What to do:
List all the studies, with authors and year, that the text on lunar sample 78235 cites as having studied the sample.

Extracted text:
Lunar sample 78235 is a heavily shocked norite from the lunar highlands. This sample is a coarse-grained (5 mm) plutonic rock composed of about 50 percent plagioclase and 50 percent orthopyroxene with numerous veinlets of brown glass. Despite a high degree of shock, the mineral boundaries of the original cumulate have been well preserved (fig. 42). Lunar sample 78235 has been studied by Steele 1975, Sclar and Bauer 1975, McCallum and Mathez 1975, and Dymek et al. 1975. The composition is given in table 6.
Pyroxene - Orthopyroxene is light brown and shows undulatory extinction and mosaicism. It is highly cracked, because of the expansion of the adjacent plagioclase. There is no pyroxene exsolution. Rare grains of clinopyroxene occur as inclusions in the plagioclase and in the mesostasis. Pyroxene compositions are given in figure 43.
Figure 43. Composition of pyroxenes in 78235. The orthopyroxene host contains exsolved augite indicating slow cooling in a plutonic environment.
Plagioclase - Most of the plagioclase has been shocked to isotropic maskelynite. It is chemically homogeneous at An95. Some plagioclase has partially recrystallized.
Mesostasis - Interstitial areas between the pyroxene and plagioclase crystals have the triangular shape characteristic of cumulate rocks. Accessory minerals in the mesostasis include silica, troilite, Fe-metal, Nbrutile, chromite, whitlockite, and baddeleyite.

Excerpted records:
Properties predicted by machine learning.

| Crystal | Space group | Case | Method | Remark | Result |
|---|---|---|---|---|---|
| Mg3VBr8 | #166 | - | ML-r²SCAN+U+rVV10 and HSE06 | - | total (electronic + ionic) dielectric constant 5.36 |
| cubic ZnSe(100) with a rhombohedral Ba3Nb2O8(0001) overlayer, fit 2 | - | - | ML-r²SCAN+rVV10 | this method failed a lab check | work of separation 0.80 J m-2 |
| a-Hf22Ge29S49 (at.%) | - | - | ML-r²SCAN+rVV10 | a learned potential made the glass | ΔEf -0.81 eV atom⁻¹ |
| magnesium | #194 | Si at infinite dilution | ML-DFT-r2SCAN | - | dissolution energy from the elemental solute 0.08 eV |
| orthorhombic Sr3P4(110) deposited on tetragonal SnO2(100), fit 4 | - | - | ML-r²SCAN+rVV10 with HSE06 band edges | - | valence band lineup (film measured from the substrate) 3.16 eV |
| C8H16MnN8O6 | #14 | V_C migration, ion charge: 1, path: the easiest | ML-r²SCAN on a learned potential's paths | - | activation barrier for hopping 1.24 eV |
| ZrSiTe contact to 1L-MoSSe (Se side down) | - | - | ML-r²SCAN+rVV10 | - | Wad (unrelaxed) 0.29 J m-2 |
| CdBe2Se3 | Fdd2 | Sb on Se's site | an ML model of the study of a defect (r²SCAN, against HSE06's band edges, with one trapped carrier's self-interaction removed) | further charges may be stable | E_f(defect) at EF = (EV + EC)/2 for the most favorable chemical potentials 1.21 eV |
| wolframite-structured MgWO4(−111) with an In(101) overlayer | - | - | ML-r²SCAN+rVV10 | this method failed a lab check | work of separation 0.41 J m-2 |
| orthorhombic perovskite-structured NaTaO3(120) with an Ag(001) overlayer | - | - | ML-r²SCAN+rVV10 with HSE06 band edges | - | n-SBH 0.04 eV |
| Cd7I12 | #10 | - | ML-r²SCAN+rVV10 | - | CBM effective mass 0.44 m0 |
| Zr2Ag | #139 | (1 0 1) slab | ML-DFT-r2SCAN | - | surface energy γ 1.85 J m-2 |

Task solution:
Steele 1975
Sclar and Bauer 1975
McCallum and Mathez 1975
Dymek et al. 1975